Wisdom 2: 12, 17-20; James 3: 16–4: 3; Mark 9: 30-37
One of the themes of Mark’s Gospel is that of “movement”. The disciples and Jesus are always on the go as the gospel proceeds, at least until the passion when it will come to a screeching halt. Mark, though, would not be the one to read if you want a geography lesson on this part of the world because they’re all over the place! But there’s another more profound movement that takes place in Mark’s Gospel and we hear it today, “once they were inside the house”. There’s a movement from outside to inside with this Gospel and when we hear that they were inside the house our ears should perk up because it usually indicates something important is about to be taught. It’s not just about being inside the house. It’s a symbolic move that shifts them to their own interior life, within their hearts, that this message needs to penetrate. It’s here where what really needs to happen in moving to a changed heart for the disciples and us and where their own interior struggle is revealed.
The crazy thing of the story is that Jesus isn’t even dead yet and they’re already fighting about who’s the greatest, who’s the most important, who has the power, and all the rest. You could just imagine them bickering about all of it as if they were waiting for that moment. Yet, there’s Jesus just going along with them until they enter the recesses of their own hearts where the shallowness of the argument begins to reveal itself. He goes to the extent of bring a child into the center to teach them what this life as a disciple is all about because the child would have no place in society and certainly no standing. Such as it is with the disciples. No bickering of greatest and power and who’s the best but rather of service and humility. When we remain on that level of conflict there is a lack of humility and conflict continues.
It’s what James tells us in today’s second reading. He goes onto say that we shouldn’t even have to ask ourselves why war, conflict, division, and this clamoring for power exists because even to this day we refuse to do our interior work, to get our own house in order. All these writers would remind us even to this day that life is about being lived from the inside out; that if we get our own house in order, our own interior life, then there is less need for jealousy and selfish ambition as he tells us today. As a matter of fact, he’d go onto say that if we have the need to boast about how wise we are, how great we are, how smart we are, and all the rest then it does quite the opposite. It goes onto show just how empty we can be in our own interior life and how empty the house really is. Yet, it’s our culture in the Church and certainly in our nation, that we believe that all the externals are in place, we dress the part and play the part, then all is fine, despite the fact that more often than not we’re living a lie. The more we neglect our own house, our own interior, the more we tend to act upon our jealousies and selfish ambitions. Quite frankly, it’s easier to live the blame game and blame everyone else for our problems. Yet, James reminds us they are still there, lurking below the surface in our own homes, our own interior lives.

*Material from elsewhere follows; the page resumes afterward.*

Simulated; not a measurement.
{"formula": "Mn2Al9", "space_group": "P2_1/c", "property": "a calculation that gave no result", "of": {"calculation": "a search for hops corrected by DFT", "settings": {"ion": "Al", "by": "interstitial", "directions": 3}}, "method": {"name": "a search for hops corrected by DFT, for the crystal as relaxed in r²SCAN", "program": "UPET 0.3.1, and the DFT code"}, "notes": ["The remaining notes are on the crystal's structure and ground state.", "r²SCAN can give a metal moments that are too large, or that the real one lacks, and can choose the wrong order."], "caution": "The crystal's structure or ground state is in some doubt; see the notes after the results.", "structure": {"cell": {"a": 6.347, "b": 6.541, "c": 8.338, "beta": 101.89}, "sites": [["Mn", "4e", 0.2881, 0.1106, 0.8746], ["Al", "2a", 0, 0, 0], ["Al", "4e", 0.0662, 0.6977, 0.2227], ["Al", "4e", 0.2145, 0.1123, 0.5633], ["Al", "4e", 0.3626, 0.7459, 0.4909], ["Al", "4e", 0.3925, 0.0568, 0.2327]], "relaxed_in": "r²SCAN", "starting_structure": "a guess, made by putting other elements into another crystal's structure, and relaxing or resizing it with learned potentials"}, "ground_state": {"method": "r²SCAN", "program": "dft", "energy_above_hull_meV_per_atom": 97, "magnetic_order": "antiferromagnetic"}, "notes_on_the_results": {"notes": ["No barrier is given for interstitial Al in all three directions, since one candidate hop's saddle wasn't reached or wasn't sought, and the learned potential's rough energy halfway along it, 0.40 eV in this supercell, leaves open that this hop gives a lower path, once 0.22 eV is allowed for that energy's error. The search ran in the learned potential PET-OMat, in a supercell of 88 atoms that repeats every 11.4 Å, with the crystal's lattice held. The interstitial is neutral, since the crystal is a metal. As the potential relaxes it in this supercell, without DFT, the interstitial can rest in several forms. Form A is a pair of Al atoms 2.54 Å apart that share one Al2 site. Form B, which is 0.06 eV higher, is at (0.64, 0.25, 0.28), with 7 Al at 2.46 to 2.78 Å and 2 Mn at 2.58 Å. Form C, which is 0.25 eV higher, is a pair of Al atoms 2.55 Å apart that share one Al4 site. In r²SCAN, form C is the lowest, and form B is 0.05 eV higher and form A is 0.09 eV higher. Energies are counted from the interstitial's lowest form, and the potential's values, in the same supercell, are in brackets. Those values, all of the potential's other figures below and the lengths of the hops come from structures that the potential relaxed and DFT didn't. The potential's figures are counted from its own lowest form, which it puts 0.25 eV below the one that is lowest in r²SCAN. The interstitial's hops calculated in r²SCAN are one from form B to form A, in which 3 atoms move together, by 2.23, 1.97 and 1.05 Å, with its saddle at 0.18 eV (0.29); one from form A to form A, in which 3 atoms move together, by 1.56, 1.22 and 1.05 Å, at 0.20 eV (0.11); one from form C to form A, in which 4 atoms move, but not in step, by 2.23, 1.91, 1.05 and 0.96 Å, at 0.21 eV (0.28); one from form C to form A, in which 4 atoms move together, by 2.43, 2.40, 1.59 and 1.56 Å, at 0.21 eV (0.27); one from form B to form A, in which 3 atoms move, but not in step, by 2.64, 1.90 and 1.56 Å, at 0.31 eV (0.31); one from form B to form A, in which 3 atoms move, but not in step, by 2.15, 1.89 and 1.56 Å, at 0.31 eV (0.32); one from form C to form A, in which 3 atoms move, but not in step, by 3.10, 1.59 and 1.05 Å, at 0.32 eV (0.31); one from form C to form A, in which 3 atoms move together, by 2.33, 1.59 and 1.56 Å, at 0.32 eV (0.32); one from form B to form A, in which 3 atoms move, but not in step, by 2.65, 1.89 and 1.05 Å, at 0.32 eV (0.32); one from form B to form A, in which 2 atoms move together, by 1.86 and 1.56 Å, at 0.32 eV (0.32); one from form C to form A, in which 4 atoms move, but not in step, by 2.65, 2.15, 1.56 and 0.96 Å, at 0.32 eV (0.32); one from form C to form A, in which 3 atoms move, but not in step, by 1.94, 1.56 and 0.96 Å, at 0.32 eV (0.32); one from form C to form A, in which 4 atoms move, but not in step, by 2.64, 2.26, 1.56 and 0.96 Å, at 0.32 eV (0.32). The potential's own energies, on structures that it relaxed and DFT didn't, give 0.31 eV in this supercell. Taken as they stand, DFT's give a path in all three directions at 0.31 eV. That figure is at best an upper limit, and doesn't count as a value. In the supercell the potential has 0.11 eV for the saddle that limits its own easiest path, and on the same structures, with no atom moved, a second potential, MACE-MPA-0, has 0.13 eV.", "The remaining notes are on the crystal's structure and ground state.", "The crystal's relaxation moved far from the starting structure."]}, "run_times": {"this_calculation": ["The learned potential PET-OMat, relaxations and nudged elastic bands for an interstitial's hops, then single points of the smaller cell in MACE-MPA-0 (89 atoms, at least 16 paths, minima and saddles relaxed again with 265 atoms): 19 min on 16 vCPUs (Intel Xeon).", "The learned potential PET-OMat, finite-difference Hessian to precondition DFT's steps, 16 runs (89 atoms): 50 to 90 s each on 4 vCPUs, summing to 19 min.", "r²SCAN single point, 64 runs (89 atoms, 48 k-points, spin-polarised): 2.6 to 8.7 min each on 16 vCPUs, summing to 5.2 h.", "Together these used 90 vCPU-hours."]}}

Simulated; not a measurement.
{"formula": "BiScO3", "space_group": "C2/c", "property": "point defect", "of": {"defect": "Sc vacancy", "site": ["Sc", "4c", 0.25, 0.25, 0]}, "method": {"name": "HSE06 supercell at one k-point, with the atoms held where r²SCAN left them after a search in PBEsol, and corrected for its size", "program": "VASP 6.6.1, with our DFT code for the band gap and the permittivities, and pydefect 0.10.1 for the correction", "known_error": "This sort of defect wasn't checked systematically, but donors' levels deeper than 0.1 eV were 0.3 eV from measured ones on average, and anion vacancies' 0.5 eV."}, "notes": ["Only the nearest neighbours are listed, so longer bonds may be left out.", "The remaining notes are on the crystal's structure and ground state.", "With spin–orbit coupling a gap in r²SCAN is usually too narrow, so it needn't be nearer the real one than the gap without."], "caution": "Some of these results are doubtful; see the notes after them.", "structure": {"cell": {"a": 9.889, "b": 5.834, "c": 10.063, "beta": 108.47}, "sites": [["Bi", "8f", 0.1354, 0.1826, 0.6337], ["Sc", "4c", 0.25, 0.25, 0], ["Sc", "4e", 0, 0.2479, 0.25], ["O", "8f", 0.0809, 0.182, 0.082], ["O", "8f", 0.1474, 0.0317, 0.8344], ["O", "8f", 0.1602, 0.4642, 0.3673]], "relaxed_in": "r²SCAN", "starting_structure": "a calculated one from the Materials Project"}, "values": {"stable_charges": null, "transition_levels": null}, "ground_state": {"method": "r²SCAN", "program": "our DFT code", "energy_above_hull_meV_per_atom": 25, "magnetic_order": "none"}, "notes_on_the_results": {"notes": ["Charges from +3 to −3 were calculated, in a supercell of 60 atoms whose images lie 9.9 Å apart. There, at one mean-value k-point, away from Γ, VASP relaxed 54 defect structures with PBEsol, and then, with r²SCAN, the best at each charge that the defect held. A relaxation stops, often at its first step in the second functional, once it is predicted to gain under 4 meV more in the first or 8 meV in the second, and that gain is counted. One that runs out of steps may have up to 50 meV left. The size correction (after Kumagai and Oba) uses a static permittivity of 22 to 55 by axis. Of two sites it is on the one that is lowest at a charge of −3, by 0.39 eV in PBEsol. Its other charges were started only there, and on another site its levels may differ.", "The defect's levels aren't settled, since at a charge of +3 the whole cell rearranged. Started from the same rearrangement, the perfect supercell gains nothing that matters in PBEsol, so the rearrangement is the defect's own, and reaches too far for this cell. The study goes on without counting those runs of the defect, so none of the numbers below is settled.", "VASP then ran HSE06 on seven of the defect's structures and on the perfect cell, with the atoms held. Those are the states that were stable in r²SCAN or might become so, and the hybrid hasn't tested any other charge. The valence-band top is the perfect cell's highest level, moved by r²SCAN's step from its k-point to the true top, and the gap of 3.9 eV is HSE06's by our DFT code. These values leave out spin–orbit coupling, which narrows the ground state's gap by 0.28 eV.", "As the Fermi level rises through the gap, the defect's charge goes from +3 to +2, then +1, then −1, then −3. (+3/+2) lies 0.29 eV above the valence-band top and 3.60 eV below the conduction-band bottom. (+2/+1) lies 0.71 eV above the valence-band top and 3.18 eV below the conduction-band bottom. (+1/−1) lies 1.08 eV above the valence-band top and 2.81 eV below the conduction-band bottom. It takes more than one electron at once (negative U), and there the charge 0 lies 0.19 eV higher. (−1/−3) isn't settled: at a charge of −2, the search for a trapped hole found only one that has at most a quarter of its orbital on any one atom, and whose depth this method can't give. Such a carrier can still be a small polaron that one atom shares with its neighbours. By r²SCAN or r²SCAN+rVV10, with the self-interaction taken out, most that we examined had over two thirds of their orbital on seven atoms. Whatever that state's energy, the charges −1 and −3 cross 1.19 eV above the valence-band top and 2.70 eV below the conduction-band bottom. The charge of −1 may not be stable at all, since the state at a charge of −2 may lie lower.", "Counting from the valence-band top, the study from r²SCAN's energies, in the same gap, has (+3/+2) at 0.15 eV; (+2/+1) at 0.81 eV; (+1/0) at 0.89 eV; (0/−1) at 0.94 eV; (−1/−3) unsettled at 1.21 eV.", "At a charge of −3, its 6 nearest O (at first 2.09 to 2.15 Å away) move about 0.15 Å outwards. At a charge of −1, one O atom nearby moves 1.0 Å, and then has 1 Sc at 2.11 Å and 2 Bi at 2.13 to 2.32 Å, while 2 other O atoms move 0.5 to 0.6 Å. At a charge of +1, one O atom nearby moves 1.4 Å, and then has 1 O at 1.43 Å. At a charge of +2, with one unpaired electron and 54% of the atoms' spin on two O, one O atom nearby moves 1.5 Å, and then has 1 O at 1.42 Å. At a charge of +3, one O atom nearby moves 2.3 Å, into the empty site, and then has 2 O at 1.36 to 1.43 Å.", "At a charge of +3, HSE06 leaves a force of 1.2 eV/Å, net of any in the perfect cell, on an atom, so that state might gain up to some tenths of an eV by relaxing.", "At a charge of +3, +1 and −1 at least one starting structure didn't settle, or rearranged the whole cell, and is left out. At a charge of −1 or above, the vacancy's holes can bond the anions around it in many ways. So further starting structures brought those anions together, or moved one towards the empty site. The most promising new structures, if any, were also relaxed in r²SCAN, and count where it finds them clearly lower. A still lower one isn't ruled out. That near the valence-band top, and at so high a charge, (+3/+2) may not lie in the gap at all, given the error of the correction for the cell's size.", "These further numbers aren't settled. Another state at a charge of +3 isn't counted, since the whole cell rearranged. If it is counted, then by HSE06's own states, at +3, +2, +1, 0, −1 and −3, (+3/−1) lies 1.17 eV above the valence-band top.", "The remaining notes are on the crystal's structure and ground state.", "The crystal's relaxation began in space group Cc with 20 atoms in the primitive cell, and ended within 0.03 Å of the higher symmetry of space group C2/c.", "Without spin–orbit coupling, a wide gap in r²SCAN of an oxide of Bi is typically within about 10% of the measured edge of absorption."]}, "run_times": {"this_property": ["Our DFT code, r²SCAN single point (20 atoms, 32 k-points): 11 s on 4 vCPUs (AMD EPYC).", "Our DFT code, r²SCAN single point (20 atoms, 192 k-points): 18 s on 16 vCPUs (AMD EPYC).", "Our DFT code, HSE06 single point with band energies (20 atoms, 24 k-points, bands at 1 k-point): 76 s on 16 vCPUs (AMD EPYC).", "Our DFT code, r²SCAN single point with band energies (20 atoms, 64 k-points, bands at 4 k-points): 17 s on 4 vCPUs (AMD EPYC).", "Our DFT code, r²SCAN DFPT Γ-point phonons, permittivity and Born charges with their ground state (20 atoms, 32 k-points, further k-points of its own for the field's response): 2.5 min on 4 vCPUs (AMD EPYC 9R45).", "Our DFT code, r²SCAN DFPT Γ-point phonons with their ground state (20 atoms, 147 k-points): 7 s on one H100 GPU.", "pydefect, finite-size charge corrections, 75 runs: 2 to 3 s each on 4 vCPUs, summing to 2.9 min.", "Its runs, timed or not, include those on the perfect crystal, and the semilocal search for the defect's structures."]}}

Solomon, the writer of Wisdom would tell us the same. He speaks of that wickedness that tends to dominate our interior when we neglect it. He portrays for us in many ways the image of the true Israelite. Yet, the wicked ones, who claim power and wisdom, are doing everything to undo him and to expose him as a fraud, not realizing that they are the frauds in it all. They don’t quite know what to do with themselves because once Solomon does his own work and gets his own house in order, they no longer have control or power over him. It’s what pushes them to try to undo him and prove him as a fraud. Yet, Solomon has nothing to prove. Solomon recognizes his own wickedness and has learned to reconcile it within himself. War, conflict, division, and all the rest continues to plague us on all levels because we refuse to get our own house in order. It’s easier to blame and to allow our own “wickedness” to come out towards others, all along emptying of us of the very fullness of life that we desire within our own interior life. We begin to separate ourselves from our own humanity and cast our sin upon the other.
We need to get our own house in order. The invitation of Jesus this evening is the invitation to each of us, to come inside the house. Sure, we often fear that place within ourselves, but it’s the only path towards healing and reconciliation and a change of heart. The path of discipleship is not only of service but of humility and that humility is revealed in the interior wisdom when we begin the oft painful process of getting our house in order.

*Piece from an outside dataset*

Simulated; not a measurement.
{"formula": "AgZn3", "space_group": "Pmmn", "property": "optical response and colour of a metal", "method": {"name": "r²SCAN", "program": "dft", "known_error": "In our tests on 21 metals, its reflectance near 633 nm missed the measured one by 4 percentage points in the median, but by 19 to 28 in copper, TiN and AuAl₂, and in an earlier test by 38 in VN."}, "notes": ["The spectrum is that of independent particles, without local fields or spin–orbit coupling. The free electrons' damping isn't calculated, but taken as 0.1 eV. The transitions between bands are smeared by 0.1 eV, and their lifetimes, which would smooth peaks and dips, are left out.", "A reflectance is a flat surface's at normal incidence, and the colour is that of its mirror reflection in daylight. They and ε are means over polarisations. The film is free-standing and has that mean ε, and the sunlight is AM1.5G. The sphere is far smaller than the wavelength, and a value for a range is a mean over photon energy. The dip is the lowest clear local minimum from 390 to 750 nm, and its place is only rough.", "r²SCAN puts the filled d bands of Ag too high, so any transitions from them begin too low, in a true metal by some tenths of an eV.", "The lowest plasmon is taken as the first energy at which ε₁ rises through zero with an ε₂ under 2, or under 5 if that zero is sharp. The strongest peak of energy loss can lie far higher. Over 8 eV ε₁ often grazes zero, so the plasmon can be many eV wide, and another zero could have counted. Its energy hasn't been tested against measurement."], "values": {"unscreened_plasma_energy_of_free_electrons_eV": 8.4, "least_unscreened_plasma_energy_over_polarisations_eV": 7.64, "polarisation_of_plasmon_and_onset": "along a", "lowest_plasmon_eV": 11.4, "interband_onset_eV": null, "reflectance_percent": {"450 nm": 72, "550 nm": 65, "633 nm": 60, "650 nm": 59}, "permittivity_at_633_nm": {"ε1": -2.2, "ε2": 27}, "dip_in_reflectance": {"wavelength_nm": 720, "reflectance_percent": 52}, "interband_ε2": {"0.5 eV": 58, "0.75 eV": 25, "1 eV": 12, "1.25 eV": 9.2, "1.5 eV": 9.4, "2 eV": 27, "3 eV": 16, "5 eV": 2.2}, "plasmonic_quality_−ε1/ε2_at_633_nm": 0.08, "colour_CIELAB": {"L*": 84, "a*": -1, "b*": -6, "C*": 6}, "sunlight_absorbed_by_an_opaque_piece_percent": 25, "daylight_through_a_10_nm_film_percent": 14, "width_of_hyperbolic_range_eV": 0.0, "absorption_of_a_small_sphere_in_water_um2_per_um3": {"400 to 700 nm": 9.0, "700 to 1350 nm": 4.6}, "mean_interband_ε2_from_800_to_2500_nm": 19}, "structure": {"origin_choice": 2, "cell": {"a": 4.383, "b": 5.573, "c": 4.842}, "sites": [["Ag", "2a", 0.25, 0.25, 0.1569], ["Zn", "2b", 0.25, 0.75, 0.1801], ["Zn", "4e", 0.25, 0.0018, 0.6617]], "relaxed_in": "r²SCAN", "starting_structure": "a calculated one from the Open Quantum Materials Database"}, "ground_state": {"method": "r²SCAN", "program": "dft", "energy_above_hull_meV_per_atom": 1, "magnetic_order": "none"}, "notes_on_the_results": {"notes": ["The free electrons' plasma energy is 8.40 eV (8.9 along a, 8.6 along b and 7.6 along c). The plasmon is given for light polarised along a, where the crystal conducts best. With the transitions between bands, the lowest plasmon lies at 11.40 eV, where that polarisation's ε₁ rises through zero and ε₂, with the free electrons' part, is 1.3.", "Up to 8 eV, the mean ε₂ of the transitions between bands has a local peak of 29 at 2.3 eV. For light polarised along a, the ε₂ of the transitions between bands is already over 1 at 0.3 eV, the lowest energy that is looked at, so no onset is given. A clear window, in which it stays under 1 just above the plasmon, is looked for only where the plasmon lies under 5 eV.", "At 633 nm, by axis, ε is −7.1 + 27i along a, 0.79 + 29i along b and −0.35 + 25i along c. Depending on the polarisation, it reflects 63% along a, 59% along b and 58% along c, a contrast of 6 points by the unrounded values.", "Between 0.5 and 5 eV, a small sphere of it in water absorbs with its most prominent peak at 1.64 eV, where its cross-section for each volume is 15 μm² per μm³ and ε is −4.6 + 7.6i for the polarisation that absorbs most. By 5 eV that cross-section has risen further, to 166. The sphere's plasmon needs ε₁ near −3.5 and a small ε₂.", "From 1.70 eV to 1.98 eV, ε₁ is negative for one polarisation and positive for another. But to count as hyperbolic it has to be larger in size than ε₂ in both, and no such range is 0.05 eV wide. Within that stretch it comes nearest at 1.75 eV, where ε is −5.2 + 24i along a, 3.3 + 15i along b and −0.73 + 16i along c."]}, "run_times": {"this_property": ["r²SCAN single point with independent-particle optics (8 atoms, 504 k-points, 252-point k-mesh for the optics, 93 bands, k·p interpolation between the k-points): 47 s on 4 vCPUs (AMD EPYC)."]}}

We pray for the grace this day to enter the house over and over again, to our own interior lives and confront our own wickedness that torments us as it did the ideal Israelite and will certainly torment the disciples as they face Jerusalem. The appearance of humility and wisdom is just not enough. It continues to reveal how bankrupt our culture can become and that culture in turn influences our politics and our Church. We become what we hate and settle for lies over the stream of wisdom that flows within the house, our very hearts. We all desire that fullness of life but it will never come by focusing solely on the exterior world of power, success, wealth, and all the rest. They will only leave us more anxious and empty. The fullness of life we desire lies within, when we can live our lives from the inside out.